> **Source document**

A more thourough answer
The question is a good one. It is no wonder you find it strange as it was only a few years back that CAP was proven (turned into a theorem). Many developers are as disappointed as a kid would be when theoretical physicist tells him to stop looking for the perpetual motion machine because it cannot work. We still want the scale-out consistent database, don't we?
The CAP theorem
The CAP theorem gives that any piece of information cannot have consistency (C), availability (A) and partition tolerance (P). It applies to a unit of information (such as a database). You can of course have independent pieces of information that operates differently. One piece could be AP, another could be CA and a third could be CP. You just cant have the same information being CAP.
The problem with the impossibility of the 'P' in a consistent and available database results in how a scaled-out database MUST do signalling between the nodes. The conclusion must be, that even in a hundred years from now, CAP gives that a single piece of consistent data will have to live on hardware interconnected using hard wires or light beams.
The problem with the P in CAP
The problem lies in performance if you apply horizontal scaling to an available consistent database. A good performance was the very reason to do horizontally scaling in the first place, this is a very bad thing. As every node needs communicate with the other nodes whenever there is database access to achieve consistency, and given the fact that signalling is ultimately limited by the speed of light, you are left with sad but true fact that database scientist (as well as CPU scientists) are not just being stubborn for failing to see scale-out as a a magical silver bullet. It will not happen because it cannot happen (however, parts of your database could be placed in a AP set, so remember, we are talking about consistent data here). Adding the theories of Einstein to the CAP theorem and the small box wins of the cloudy data-center for consistent data.
Perpetual machines and CAP
The state of things in the database community is a little bit like the state of perpetual motion machines when horse and carriage was the way to get to work. Without any theoretical evidence against it, the patent offices granted hundreds of patents for impossible perpetual machines. Today, we may laugh at this, but we have a similar situations in the database industry with consistent scale-out databases. When you hear somebody claim that they have a scale-out ACID database, be cautious. It was only after the dot com crash mathematicians at MIT proved Brewer right at the CAP theorem was officially born, so the hunt for the impossible has unfortunately not died off just yet. You can compare this, if you want, to the way laggards kept trying to invent the perpetual machine for years after modern theoretical physics should reasonably have put a stop to it. Old habits die hard (my apologies to anyone on Stack overflow still making drawings of bearings and arms moving ad finitum on their own accord - I don't mean to be offensive).

> **What to work on**
According to the text on the CAP theorem, what did the patent offices grant hundreds of patents for?

> **Material shown**
Compound, Symmetry, Case, Theory, Remark, Result
Au5Si, "Cm, monoclinic", -, ML-r²SCAN, -, bulk modulus B 126 GPa
Sn3Ca10As3, "P-62m, hexagonal", -, ML-r²SCAN, -, intraband plasma frequency 1.24 eV
In0.125Ga0.875As/GaAs0.9375P0.0625 on AlAs(110), -, -, ML-HSE06 + spin-orbit coupling, this method failed a lab check, valence-band edge of In0.125Ga0.875As above that of GaAs0.9375P0.0625 0.07 eV
V3Sn/Si(111) interface, -, -, ML-r²SCAN with HSE06 band edges, this method failed a lab check, φ_Bn 0.35 eV
Ag3Li6NaK2S6, "Ibam, orthorhombic", -, ML-r²SCAN, -, heat of formation -1.13 eV/atom
Li3Be6Ga3Te8Se4, P4/mmm, (210) surface, ML-r²SCAN+rVV10, -, ionization energy 5.52 eV
WC-terminated W2C(110)–W(110) interface, -, -, ML-r²SCAN+rVV10, this method failed a lab check, work of separation W_sep 5.22 J/m²
Ti2HfZn3N6, "P3m1, trigonal", -, ML-r²SCAN, without LO-TO splitting, highest phonon wavenumber at q = 0 (without LO–TO splitting) 717 cm-1
InP0.4375Sb0.5625/AlAs on InP0.625Sb0.375(001), -, -, ML-HSE06 + spin-orbit coupling, this method failed a lab check, conduction-band edge of AlAs above that of InP0.4375Sb0.5625 0.26 eV
AgInO2(01-12) (R-3m) on Ba2ZnO3(001) (C2/c), -, -, ML-r²SCAN+rVV10 with HSE06 band edges, -, valence-band edge of AgInO2 above that of Ba2ZnO3 0.38 eV
CdNaF3, "I4mm, tetragonal", -, ML-r²SCAN, -, average electron effective mass 0.52 m0
TiCo2Ga on BAs(110), -, -, ML-r²SCAN, -, interface energy per unit area 1.46 J/m²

> **Answer section**
Impossible perpetual machines.